Achieving Optimal Allocation of Urban Flood Control Funds: Integrating Hydrodynamic Model-Based Risk Assessment with Diverse Multi-Objective Optimization Models

Anfeng Zhu^1,2Jiahao Zhong³Yinxiang Xu⁴Jingtao Hao³Yongkang Ma³Zegen Wang^5*

• ¹College of Artificial Intelligence, Zhejiang College of Security Technology, Wenzhou 325035, China, Wenzhou Zhejiang, China
• ²Wenzhou Future City Research Institute, Wenzhou 325000, China
• ³School of Civil Engineering and Geomatics, Southwest Petroleum University, Chengdu 610500, China
• ⁴Sichuan University State Key Laboratory of Hydraulics and Mountain River Engineering, Chengdu, China
• ⁵School of Geoscience and Technology, Southwest Petroleum University, Chengdu, China

Against the backdrop of global climate change, the increasing frequency of flooding events is imposing greater demands on urban flood prevention systems.
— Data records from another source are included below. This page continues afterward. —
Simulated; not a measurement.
{"formula": "K2CdSi", "space_group": "Cmcm", "property": "relaxed structure and formation energy", "method": {"name": "r²SCAN", "program": "dft", "known_error": "On alloys and other crystals with few anions or none in our tests, it missed measured formation enthalpies by 0.05 eV per atom and volumes by 1.5% on average. Its competing phases and elements may have used any of our builds. Put on one zero, their energies agreed within 0.13 meV per atom in nine of ten, but about one magnetic run in fifty ended in another state."}, "notes": ["A learned potential took the relaxation's first steps, and DFT finished it. No distortion of lower symmetry was looked for, except any that an order of spins or orbitals brings, so the crystal may be unstable against one.", "The hull is built from a list of measured and predicted phases of these elements, in the same method. Most of those were relaxed by a learned potential and then loosely by DFT, which in a few left the potential's cell as it was.", "The formation energy is relative to bcc K, hcp Cd and diamond Si.", "Our list of phases has no other structure of this formula, so none was compared."], "caution": "Some of these results are doubtful; see the notes after them.", "values": {"formation_energy_eV_per_atom": -0.087, "energy_above_hull_meV_per_atom": 23, "cohesive_energy_eV_per_atom": 1.95, "band_gap_eV": 0.25, "gap_is_direct": false, "least_direct_gap_eV": 0.52, "density_g_per_cm3": 2.74, "volume_Å3_per_atom": 33.18, "magnetic_order": "none", "dimensions_of_bonding": 3, "is_polar": false, "nearest_neighbours_Å": {"Cd–Si": 2.55, "K–K": 3.56}, "neighbours": {"K": "7 K at 3.56 to 4.38 Å, 4 Si (1 at 3.57, 1 at 3.62 and 2 at 3.71 Å) and 4 Cd (2 at 3.77 and 2 at 3.96 Å)", "Cd": "2 Si at 2.55 Å (180° apart), 2 Cd at 3.13 Å and 8 K (4 at 3.77 and 4 at 3.96 Å)", "Si": "2 Cd at 2.55 Å (76° apart) and 8 K (2 at 3.57, 2 at 3.62 and 4 at 3.71 Å)"}, "lowest_mixture_of_other_formulas": [{"formula": "KSi", "space_group": "P-43n", "share_of_atoms": 0.5, "formation_energy_eV_per_atom": -0.142, "structure_is_from": "the Materials Project"}, {"formula": "K2Cd3", "space_group": "Immm", "share_of_atoms": 0.417, "formation_energy_eV_per_atom": -0.094, "structure_is_from": "Alexandria"}, {"formula": "K", "share_of_atoms": 0.083}], "energy_above_that_mixture_meV_per_atom": 23}, "structure": {"cell": {"a": 10.481, "b": 8.093, "c": 6.258}, "sites": [["K", "8g", 0.17, 0.3615, 0.25], ["Cd", "4a", 0, 0, 0], ["Si", "4c", 0, 0.7512, 0.25]], "relaxed_in": "r²SCAN", "before_relaxation": {"source": "a calculated one from the Alexandria database", "space_group": "Cmcm", "cell": {"a": 10.522, "b": 8.104, "c": 6.34}, "sites": [["K", "8g", 0.1718, 0.3618, 0.25], ["Cd", "4a", 0, 0, 0], ["Si", "4c", 0, 0.7486, 0.25]]}}, "notes_on_the_results": {"notes": ["With a gap as narrow as this crystal's, r²SCAN can put the wrong valley lowest, as it does in Ge.", "The relaxed crystal is itself among the listed phases, one built by analogy with a form of K₂CdSn.", "No moments survive from a start with parallel spins.", "The band gap is indirect, from the zone-boundary point k = (1, 0, 0) to Γ. The least direct gap lies at Γ. Here k is in the reciprocal axes of the conventional cell.", "In r²SCAN, a gap as narrow as this crystal's is often half the real one, or less."]}, "run_times": {"relaxation_and_ground_state": ["The learned potential PET-MAD, first guess at the structure, which DFT may not use (8 atoms): 14 s on 4 vCPUs (AMD EPYC).", "r²SCAN single point, 5 runs (8 atoms): from 5 s (48 k-points, light settings) to 18 s (144 k-points) on 4 vCPUs, summing to 54 s.", "r²SCAN relaxation (8 atoms, 72 k-points, 4 steps): 15 s on 4 vCPUs (Intel Xeon).", "r²SCAN single point with band energies (8 atoms, 105 k-points, bands at 100 k-points): 11 s on 16 vCPUs (Intel Xeon).", "r²SCAN single point with band energies (8 atoms, 105 k-points, bands at 14 k-points): 17 s on 4 vCPUs (Intel Xeon).", "Together these used 9.6 vCPU-minutes."]}}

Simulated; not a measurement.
{"formula": "HfZr2Ni4P4", "space_group": "Pm", "property": "relaxed structure and formation energy", "method": {"name": "r²SCAN", "program": "dft", "known_error": "On compounds other than oxides and halides in our tests, it missed measured formation enthalpies by 0.06 eV per atom and volumes by 1.6% on average. Its competing phases and elements may have used any of our builds. Put on one zero, their energies agreed within 0.13 meV per atom in nine of ten, but about one magnetic run in fifty ended in another state."}, "notes": ["A learned potential took the relaxation's first steps, and DFT finished it. No distortion of lower symmetry was looked for, except any that an order of spins or orbitals brings, so the crystal may be unstable against one.", "The values with spin–orbit coupling rest on a further run, with no atom moved. All the others leave it out.", "The hull is built from a list of measured and predicted phases of these elements, in the same method. Most of those were relaxed by a learned potential and then loosely by DFT, which in a few left the potential's cell as it was.", "In our tests the cohesive energies of 22 transition metals missed by 0.4 eV per atom on average, and a compound carries its elements' errors in proportion.", "The states at the Fermi level are averaged over about 0.1 eV.", "A label such as Zr1 counts that element's sites, in the structure's order.", "Our list of phases has no other structure of this formula, so none was compared."], "structure": {"cell": {"a": 6.247, "b": 3.689, "c": 6.979, "beta": 91.22}, "sites": [["Hf", "1a", 0, 0, 0], ["Zr", "1a", 0.4938, 0, 0.8471], ["Zr", "1b", 0.5359, 0.5, 0.475], ["Ni", "1a", 0.3816, 0, 0.2247], ["Ni", "1a", 0.88, 0, 0.6046], ["Ni", "1b", 0.1579, 0.5, 0.7171], ["Ni", "1b", 0.6658, 0.5, 0.1053], ["P", "1a", 0.2375, 0, 0.5334], ["P", "1a", 0.7647, 0, 0.2887], ["P", "1b", 0.2875, 0.5, 0.0538], ["P", "1b", 0.7953, 0.5, 0.7867]], "relaxed_in": "r²SCAN", "before_relaxation": {"source": "a calculated one from the Open Quantum Materials Database", "space_group": "Pm", "cell": {"a": 6.256, "b": 3.695, "c": 7.049, "beta": 90.9}, "sites": [["Hf", "1a", 0, 0, 0], ["Zr", "1a", 0.4931, 0, 0.8498], ["Zr", "1b", 0.5405, 0.5, 0.4793], ["Ni", "1a", 0.3834, 0, 0.2288], ["Ni", "1a", 0.8817, 0, 0.606], ["Ni", "1b", 0.1594, 0.5, 0.7191], ["Ni", "1b", 0.6665, 0.5, 0.1088], ["P", "1a", 0.241, 0, 0.536], ["P", "1a", 0.7699, 0, 0.2917], ["P", "1b", 0.2867, 0.5, 0.0576], ["P", "1b", 0.7954, 0.5, 0.7905]]}}, "values": {"formation_energy_eV_per_atom": -1.046, "energy_above_hull_meV_per_atom": 97, "cohesive_energy_eV_per_atom": 5.58, "band_gap_eV": 0.0, "states_at_fermi_level_per_eV_per_atom": 0.22, "unenhanced_sommerfeld_coefficient_mJ_per_K2_per_mol_of_atoms": 0.51, "density_g_per_cm3": 7.43, "volume_Å3_per_atom": 14.62, "magnetic_order": "none", "formation_energy_with_spin_orbit_eV_per_atom": -1.046, "band_gap_with_spin_orbit_eV": 0.0, "states_at_fermi_level_with_spin_orbit_per_eV_per_atom": 0.22, "dimensions_of_bonding": 3, "is_polar": true, "nearest_neighbours_Å": {"Ni–P": 2.27, "Hf–P": 2.52, "Zr–P": 2.66}, "neighbours": {"Hf": "5 P (1 at 2.52, 2 at 2.60 and 2 at 2.68 Å), 6 Ni (1 at 2.83, 1 at 2.84 and 4 at 2.89 Å) and 2 Zr at 3.29 and 3.32 Å [1 more P at 3.61 Å]", "Zr1": "5 P (3 at 2.68 and 2 at 2.69 Å), 6 Ni at 2.74 to 2.98 Å, 2 Zr at 3.20 Å and 2 Hf at 3.29 and 3.32 Å [1 more P at 3.48 Å]", "Zr2": "5 P (2 at 2.66, 1 at 2.68 and 2 at 2.69 Å), 6 Ni at 2.70 to 2.96 Å and 2 Zr at 3.20 Å [1 more P at 3.29 Å]", "Ni1 and Ni2": "4 P at 2.27 to 2.43 Å, 3 Zr at 2.70 to 2.98 Å, 2 Ni at 2.64 to 2.70 Å and 1 Hf at 2.83 to 2.84 Å [NiP₄ tetrahedron, angles 94 to 117°]", "Ni3 and Ni4": "4 P at 2.31 to 2.47 Å, 2 Ni at 2.64 to 2.70 Å, 2 Hf at 2.89 Å and 3 Zr at 2.72 to 2.93 Å [NiP₄ tetrahedron, angles 96 to 117°]", "P1": "4 Ni (1 at 2.30, 2 at 2.31 and 1 at 2.35 Å) and 3 Zr (2 at 2.66 and 1 at 2.68 Å)", "P2": "4 Ni (1 at 2.30, 2 at 2.32 and 1 at 2.43 Å), 1 Hf at 2.52 Å and 2 Zr at 2.69 Å", "P3": "4 Ni (2 at 2.27, 1 at 2.38 and 1 at 2.47 Å), 2 Hf at 2.60 Å and 2 Zr at 2.69 Å", "P4": "4 Ni (2 at 2.31, 1 at 2.33 and 1 at 2.38 Å), 3 Zr at 2.68 Å and 2 Hf at 2.68 Å"}, "shortest_distances_of_other_pairs_Å": {"Hf–Hf": 3.69}, "lowest_mixture_of_other_formulas": [{"formula": "Zr6Ni20P13", "space_group": "P-6", "share_of_atoms": 0.354, "formation_energy_eV_per_atom": -0.939, "structure_is_from": "the Materials Project"}, {"formula": "Zr2NiP2", "space_group": "P6_3/mmc", "share_of_atoms": 0.318, "formation_energy_eV_per_atom": -1.42, "structure_is_from": "the Materials Project"}, {"formula": "Hf2Ni3P3", "space_group": "Pnma", "share_of_atoms": 0.218, "formation_energy_eV_per_atom": -1.064, "structure_is_from": "the Materials Project"}, {"formula": "HfNiP", "space_group": "P-6m2", "share_of_atoms": 0.109, "formation_energy_eV_per_atom": -1.16, "structure_is_from": "Alexandria"}], "energy_above_that_mixture_meV_per_atom": 97}, "notes_on_the_results": {"notes": ["Through its 5 P, Hf shares edges with 2 Hf, 2 Zr and 6 Ni, and corners with 8 Zr and 8 Ni. Through its 5 P, Zr1 shares edges with 2 Hf, 4 Zr and 6 Ni, and corners with 4 Hf and 8 Ni. Through its 5 P, Zr2 shares edges with 4 Zr and 6 Ni, and corners with 4 Hf and 8 Ni. Through its 4 P, each Ni shares edges with 1 to 2 Hf, 3 Zr and 2 Ni, and corners with 0 to 3 Hf, 3 to 5 Zr and 8 Ni (Ni–P–Ni 105 to 127°).", "The formation energy is relative to hcp Hf, ω-Zr (lower in r²SCAN than its usual form), ferromagnetic fcc Ni and black P (measured enthalpies usually start from red P or else from white P, which lies higher).", "No lower state came from starting with parallel spins.", "It has no gap, as the valence and conduction bands overlap, by at least 0.33 eV.", "With spin–orbit coupling it has no gap, as the valence and conduction bands overlap by at least 0.32 eV. Without it there is none, as they overlap by at least 0.33 eV. The two overlaps come from different k-points, so a change in them needn't all be the coupling's."]}, "run_times": {"relaxation_and_ground_state": ["The learned potential PET-OMat, first guess at the structure, which DFT may not use (11 atoms): 8 s on 4 vCPUs (AMD EPYC).", "r²SCAN single point, 2 runs (11 atoms): 28 s (210 k-points, light settings) and 30 s (60 k-points, spin-polarised) on 4 vCPUs (Intel Xeon).", "r²SCAN single point, 3 runs (11 atoms): from 11 s (210 k-points, spin-polarised, light settings) to 37 s (540 k-points) on 16 vCPUs, summing to 74 s.", "r²SCAN relaxation (11 atoms, 240 k-points, 6 steps): 38 s on 16 vCPUs (Intel Xeon).", "r²SCAN single point with band energies, 4 runs (11 atoms, 280 k-points): from 21 s (bands at 35 k-points) to 84 s (bands at 1,291 k-points) on 16 vCPUs (Intel Xeon), summing to 3.0 min.", "r²SCAN single point with density of states (11 atoms, 120 k-points, 960-point k-mesh for the density of states): 43 s on 16 vCPUs (Intel Xeon).", "r²SCAN+SOC single point with density of states (11 atoms, 120 k-points, 960-point k-mesh for the density of states): 82 s on 16 vCPUs (Intel Xeon).", "r²SCAN+SOC single point with band energies (11 atoms, 120 k-points, bands at 14 k-points): 49 s on 16 vCPUs (Intel Xeon).", "Together these used 2.1 vCPU-hours."]}}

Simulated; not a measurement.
{"formula": "Ca3Si9B36C", "space_group": "R3m", "property": "vacancy", "of": {"defect": "B vacancy", "site": ["B", "9b", 0.2366, 0.7634, 0.4367], "charge": 0}, "method": {"name": "r²SCAN supercell, relaxed in a fixed cell", "program": "dft", "known_error": "In 25 pure metals the vacancy's energy was 0.3 eV from the measured one on average and up to 1.1 eV off, and five vacancies other than O's in compounds with a gap were 0.2 to 1.1 eV too low; no alloy or metallic compound was checked, and of magnetic compounds only two oxides, whose O vacancies were 0.3 and 0.9 eV too high."}, "notes": ["It is in a supercell of 98 atoms that repeats every 10.1 Å.", "In the compound the chemical potential of B is at most its element's, and wherever it is lower, the vacancy costs less by as much.", "Only the neutral defect was calculated, though in a crystal with a gap a charged one may cost less.", "An element's sites are numbered in the order in which the structure lists them.", "The remaining notes are on the crystal's structure and ground state.", "The gap in r²SCAN is typically 20 to 30% too narrow, by our tests."], "structure": {"cell": {"a": 10.146, "c": 16.558}, "sites": [["Ca", "9b", 0.1661, 0.8339, 0], ["Si", "3a", 0, 0, 0.0945], ["Si", "3a", 0, 0, 0.2364], ["Si", "3a", 0, 0, 0.7116], ["Si", "9b", 0.1325, 0.8675, 0.2728], ["Si", "9b", 0.1999, 0.8001, 0.7288], ["B", "9b", 0.0858, 0.9142, 0.5632], ["B", "9b", 0.1432, 0.8568, 0.3982], ["B", "9b", 0.1855, 0.8145, 0.6034], ["B", "9b", 0.2366, 0.7634, 0.4367], ["B", "18c", 0.0007, 0.1783, 0.8642], ["B", "18c", 0.0069, 0.2952, 0.5518], ["B", "18c", 0.0393, 0.3631, 0.4505], ["B", "18c", 0.1603, 0.4908, 0.1356], ["C", "3a", 0, 0, 0.6006]], "relaxed_in": "r²SCAN", "starting_structure": "a guess, made by putting other elements into another crystal's structure, and relaxing or resizing it with learned potentials"}, "values": {"formation_energy_with_its_atom_put_in_its_element_eV": 3.35, "the_same_with_no_atom_moved_eV": 3.84, "element_as": "α-rhombohedral B (space group R-3m)", "change_of_net_moment_muB": null}, "ground_state": {"method": "r²SCAN", "program": "dft", "energy_above_hull_meV_per_atom": 0, "magnetic_order": "none"}, "notes_on_the_results": {"notes": ["Of the sites that DFT relaxed, the cheapest is B4. The energy with no atom moved is rough, since it adds the gain by relaxing as found on the relaxation's coarser k-points.", "Relaxing moves the nearest atoms: 5 B by between 0.13 Å inwards and 0.05 Å outwards; 1 Si by 0.13 Å outwards.", "It has no moment in this cell, where both spins share an odd number of electrons equally, though a lone vacancy would have at least one unpaired. The crystal's gap in r²SCAN is 1.87 eV, and the vacancy leaves 1.0 electrons in it, about 0.7 eV above the valence band (from 0.4 to 1.0 eV in this cell), and 1.0 empty states in it, about 0.7 eV above the valence band (from 0.4 to 1.0 eV in this cell).", "The final run's finer k-points raised the vacancy's energy by 0.08 eV, which is included. A learned potential (PET-OMat) gave DFT its first guesses, and found no other low minimum by pushing the atoms around this vacancy. Also relaxed: B7, 0.76 eV higher (its largest move is B's 0.29 Å); B6, 1.14 eV higher (its largest move is B's 0.14 Å); B1, 1.21 eV higher (its largest move is C's 0.49 Å and its highest filled level lies about 0.6 eV above the valence band). Further sites were relaxed only with that potential, which puts B3, B2, B5 and B8 higher, though it can misrank them."]}, "run_times": {"this_property": ["The learned potential PET-OMat, relaxations of a supercell with a vacancy (97 atoms, 8 defect positions): 69 s on 16 vCPUs (AMD EPYC).", "r²SCAN relaxation in a fixed cell, 10 runs (2×2×2 k-mesh): from 17 s (97 atoms, 7 steps) to 42 s (97 atoms, spin-polarised, 6 steps) on 16 vCPUs (AMD EPYC), summing to 4.5 min.", "r²SCAN single point, 16 runs: from 11 s (49 atoms, 50 k-points) to 55 s (97 atoms, 2×2×2 k-mesh, spin-polarised) on 16 vCPUs (AMD EPYC), summing to 8.1 min.", "r²SCAN single point (49 atoms, 16 k-points): 17 s on 4 vCPUs (AMD EPYC).", "Together these used 3.7 vCPU-hours.", "Its runs, timed or not, include those on the perfect crystal, but not any shared ones behind its element's energy."]}}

Traditional approaches to allocating flood control funds rely primarily on historical data at the city level. However, this method often leads to inefficient and misaligned fund distribution, as it fails to account for the complex, high-dimensional nature of flood risk scenarios and the lack of systematic comparative studies on algorithmic adaptability, how well different algorithms converge to optimal solutions, and handle the high-dimensional, discrete search space characteristic of fund allocation problems. To address this issue, this study develops a refined flood risk assessment system by integrating a coupled hydrological-hydrodynamic model with socioeconomic and infrastructure data. Several multi-objective optimization algorithms are then applied to identify the most cost-effective funding allocation strategy in high-dimensional scenarios. Results show that the model accurately identifies localized high-risk areas, such as river bends and the zones where steep slopes meet the plain, shifting the allocation strategy from “regional coverage” to “targeted risk-based precision.” Notable differences were observed among optimization algorithms: the SPEA2 algorithm achieved optimal benefits while reducing the proportion of extremely high-risk areas to 0.02%. This study highlights the mechanistic advantages of hydrological-hydrodynamic models in pinpointing flood risks, clarifies how algorithmic features influence funding efficiency, and provides actionable insights for enhancing urban flood resilience and sustainable development.